So that’s all rather spectacular: Jesus is the very trusted servant of God, the child of God, and one who carries the nature of God as holy and sovereign in life. This is Peter’s introduction to what he goes on to say, first to lambast the Judeans for killing Jesus, and second to announce that with the resurrection the story did not end there. “New life is available for you,” says Peter, “even you, you murderous scum, just as it is for this man with new life in his long-dead legs. Believe Jesus, the child of God.”
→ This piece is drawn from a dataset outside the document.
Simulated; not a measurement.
{"molecule": "SnF3", "what": "The cross section and rate for the ionisation of tin trifluoride by electrons, with its polarisability, in the gas", "formula": "F3Sn", "about": "Each species is calculated as one molecule in vacuum, in its lowest form found. Molecules are chosen to fill series, and some have never been made.", "series": ["The ions of MF3, in the gas", "The ions of SnF2X, in the gas", "The ions of SnX3, in the gas", "The ions of SnH₃₋ₙFₙ, in the gas", "The ions of SnMe₃₋ₙFₙ, in the gas", "The ions of SnFₙ, in the gas", "The ions of SnF₃₋ₙClₙ, in the gas", "The ions of SnF₃₋ₙBrₙ, in the gas", "The ions of SnF₃₋ₙIₙ, in the gas", "The ions of SnF₃₋ₙ(NH2)ₙ, in the gas", "The ions of SnF₃₋ₙ(OH)ₙ, in the gas"], "method": {"structure": "The lowest form found of the neutral, a doublet, from starts that the learned potential OrbMol-v2 proposed. It was relaxed in ωB97X-D3(BJ), in PySCF.", "cross_section": "The binary-encounter-Bethe (BEB) model of Kim and Rudd (Phys. Rev. A 50, 3954), a formula with no fitted constant, on the binding and kinetic energies of Hartree–Fock orbitals from PySCF 2.15.1. Those are in def2-TZVP. The highest level is moved to ωB97M-V's vertical ionisation energy, and the others keep Hartree–Fock's, which are often too deep. The rates depend strongly on those levels, so they're rougher than the peak. It's the total over all the ions that a collision gives, but leaves out excitation followed by autoionisation. Atoms beyond Ne have that basis uncontracted, and SBKJC core potentials, after Huo and Kim (Chem. Phys. Lett. 319, 576). Ionisation from those cores is left out.", "dipole_and_polarisability": "ωB97M-V without its VV10 term, in PySCF, with all electrons in x2c-TZVPPall and diffuse functions. The polarisability is the electronic part alone, from the dipole in small static fields."}, "checks_against_measurements": ["On 21 measured peak cross sections of main-group molecules (organics, etchants and a few radicals), BEB is off by a mean of 1.41 Å² (15.7%), which passes the limit of 20% that was set beforehand, as do its trends. Its mean signed error is -9.7%, and its largest is 3.71 Å². Its differences between related molecules are 37% off, and 21 of the 22 that are clearly not zero have the right sign.", "The rates, and the cross sections away from the peak, aren't checked.", "On 16 measured polarisabilities (of hydrides, halides, three metallocenes and OsO4), ωB97M-V is off by a mean of 0.31 Å³ (3.6%), which passes the limit of 6% that was set beforehand, as do its trends. It had no case like this one, so this counts as unchecked."], "vertical_ionisation_energy_eV": {"ωB97M-V": 11.21, "PBE0-D3(BJ)": 11.2, "r²SCAN-D4": 11.12, "B2GP-PLYP-D3(BJ)": 11.21, "CCSD(T)": 11.18}, "Hartree–Fock_orbitals_[binding_eV,kinetic_eV,electrons]": [[12.3, 33.1, 1, "moved to the ionisation energy"], [16.8, 81.7, 3], [17.1, 83.8, 5], [17.6, 78.5, 5], [17.9, 76.3, 1], [18.5, 77.1, 2], [19.8, 61.5, 1], [20.9, 58.7, 1], [42.0, 104.7, 5], [42.6, 102.5, 1], [715.1, 1013.5, 6]], "BEB_cross_section_Å²": {"12 eV": 0.0383, "15 eV": 0.188, "20 eV": 0.806, "30 eV": 2.64, "50 eV": 4.55, "70 eV": 5.35, "100 eV": 5.69, "200 eV": 5.16, "500 eV": 3.38, "1000 eV": 2.14}, "its_peak": {"eV": 108, "Å²": 5.7}, "BEB_rate_coefficient_for_Maxwellian_electrons_m³_per_s": {"kT = 2 eV": {"value": 3.1e-17, "with_the_methods'_highest_and_lowest_ionisation_energies": [3.1e-17, 3.3e-17]}, "kT = 3 eV": {"value": 3.5e-16, "with_the_methods'_highest_and_lowest_ionisation_energies": [3.5e-16, 3.6e-16]}, "kT = 5 eV": {"value": 3.4e-15, "with_the_methods'_highest_and_lowest_ionisation_energies": [3.4e-15, 3.4e-15]}, "kT = 10 eV": {"value": 2.5e-14, "with_the_methods'_highest_and_lowest_ionisation_energies": [2.5e-14, 2.5e-14]}}, "in_ωB97M-V": {"dipole_moment_D": 3.17, "mean_polarisability_Å³": 5.48}, "atoms_in_ωB97X-D3(BJ)_Å": "Sn 0.000 0.000 0.000; F -1.341 -0.200 -1.345; F -0.804 1.044 1.382; F 1.346 1.113 -0.772", "run_times": ["ωB97X-D3(BJ) relaxations of a neutral species, with its vibrations, and its single points in four functionals and with spin–orbit coupling, and its ions at that structure, its Hartree–Fock orbitals and its dipole in small fields, in PySCF (4 atoms): 315 s on 4 vCPUs (AMD EPYC)."]}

Now that’s a pretty exciting message, but it gets even more exciting for us. Where Peter speaks of Jesus as the child of God, John, in 1 John 3:1, speaks of every Christian as a child of God, and all of us together as children of God. Woohoo! Peter proclaimed in Acts 3:13-15 that Jesus was like God, now John in 1 John 3:2-3,7 tells us that because of Jesus we will become like God. Woohoo! And again, I say woohoo! But I also want to ask what that means.
I think it’s great that when God’s fullness is revealed to us and we perceive it that we will become like God as we see God. But I wonder what God is like that we shall become like God. Of course, the full answer to that is a mystery, the mystery which John explains. We just don’t know, because we don’t know yet, and when we do know then we will know, and it will all have been done by God. So, does it matter that we don’t know yet? After all what we do know now is that we will know later, you know?
- No, it doesn’t matter. I trust God, I believe God, and that’s enough for now. It will happen, and when it happens God will do the thing. As far as I am concerned if God is doing the thing then God can do whatever thing God wants to do when it comes to doing things to me. You too? Excellent.
- We already know a bit, because we have seen Jesus. Specifically, we have seen the risen Jesus, Jesus at his most like-God-ness, or perhaps Jesus at his most Godlike-ness. So, we will be like Jesus, like the Jesus of the empty tomb, the vindicated, transformed, child and most trusted servant of God which John says is now our status within creation. Where Jesus is The Son you and I are each a son or a daughter in the likeness of The Son, who is the image of The Father. Awesome.
Are you following this? Phew! So, what is The Son like then; that I and some of you as a son, and the remainder of you as a daughter, will be like him?
Well, in Luke 24:36 we pick up one of the stories told about Jesus and his adventures around Judea on the evening of Easter Day. In his first post-resurrection appearance according to Luke; (there were only angels in the garden to speak with the women and no risen Jesus); Jesus walked the last part of the road with the Cleopases and broke bread with them in Emmaus. Then Jesus disappeared from their sight, and Cleopas and Mary returned to Jerusalem and told the story of Jesus on the road and at the table. And then…well and then we get to today’s reading.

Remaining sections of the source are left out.